In a move that initially appears to be wise, adaptor and director Emma Rice has eschewed a simple retread of the old scripts – instead injecting a distinct note of theatricality and physicality that theatre company Kneehigh is known for.
The two tatty totters waltz around the stage and often break out into song across the four TV episodes that this production knits together – not to mention their various scraps and tumbling around the stage. And music plays a big part in the play that the production verges on Steptoe And Son – The Musical.
But the curious melancholy in evidence here pushes it more towards a Dennis Potter stage play, the humour either muted or excised altogether. It makes for a strange experience – some of the darker notes of the play, combined with the almost surreal tone and kitsch nods to music and style, come together to make something almost Lynchian.
The core of Steptoe And Son is well represented here – a tragic tale of two people trapped by circumstance, and one another. It’s a trope seen again and again in British sitcoms: Fawlty Towers; Porridge; Only Fools And Horses; Blackadder; Hancock’s Half Hour; Only When I Laugh; Whatever Happened To The Likely Lads.
In all cases – perhaps none more than Steptoe And Son – the light relief of the comedy masks something darker; the comedy and drama of the situation indivisible. A whiff of Beckett always hung over Oil Drum Lane.
Unfortunately Kneehigh’s production seems to forget to include much in the way of laughs; replacing it instead with bemusing theatrical diversions where characters break into song for no narrative reason – and in such a way that the audience is left questioning whether they’re viewing fantasy sequences, a fourth-wall demolition or something deeper into the fairytale quality that the set, music and theatrical quirks hint at.
Meanwhile the wonderful dialogue between Mike Shepherd’s Albert and Dean Nolan’s Harold is frequently punctuated by Kirsty Woodward’s appearances as a variety of largely-unexplained female characters.
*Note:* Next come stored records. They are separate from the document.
Formula; Space group; Case; measured; Functional; Remark; Result
CdHg2S4Zn; R3m; neutral sulfur vacancy (V_S) (next to 3 Cd and 1 Hg), 32 atoms per supercell, pure elements as reference; -; r2SCAN; doubtful; defect formation energy 1.99 eV
AuBiSn; F-43m; neutral bismuth-on-gold antisite (Bi_Au), 24 atoms per supercell, pure elements as reference; -; r2SCAN; doubtful; defect formation energy 1.12 eV
scheelite-type CaMoO4; -; -; -; TASK; -; mean electron mass 3.19 electron masses
Co8FeNi3; P-31m; neutral cobalt-on-nickel antisite (Co_Ni) (site 2 of 2), 36 atoms per supercell, pure elements as reference; -; r2SCAN; -; defect formation energy 0.04 eV
LaRh6Si4; P-6m2; substitutional gallium on the silicon site (Ga_Si) (8-fold site), substituted fraction x = 1/12; -; PBEsol; -; substitution energy 0.83 eV
BaNb2O8Zr; P-3m1; -; -; r2SCAN+D3(BJ)-ATM; -; energy of formation -3.16 eV per atom
YTaN2O; Pmc21; (110) surface, 9.0 Å film; bulk YTaN2O (alloy, Pnma): band gap 2.1 eV (diffuse reflectance); HSE06; -; calculated smallest direct gap 2.839 eV
HfSSe3Sn; Pm; -; -; MS-B86bl; -; density of states within about 0.2 eV of the Fermi level 0.157 states/eV per atom
InPd3Sn2; C2/m; substitutional zinc on the indium site (Zn_In), substituted fraction x = 1/6; -; PBEsol; -; substitution energy 0.51 eV
LuO4V; -; thin (001)-oriented layer, slab thickness of about 8 Å, surface indexed in the ordered cell; -; HLE16; -; ionization potential 8.91 eV
C4Hf2SiZr(11-20) surface; P3m1; 5.2 Å thick film; -; HSE12s; -; calculated smallest direct gap 1.142 eV
MnO14Sn2Sr6Ti; Amm2; -; -; PET-OMat-S (machine-learned potential); -; volume 13.9 Å³ per atom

There’s the suggestion that this production is getting at something here, but it’s not explored and gets lost in the mix.
It all makes for a production that’s too busy trying to be clever while not trying hard enough to be funny, which is a shame because there are wonderful moments of humour, tenderness and pathos.
Kneehigh’s new take on this comedy classic showcases some wonderful performances and an imaginative set. But its more outlandish diversions detract from the magic of those old scripts rather than add to them.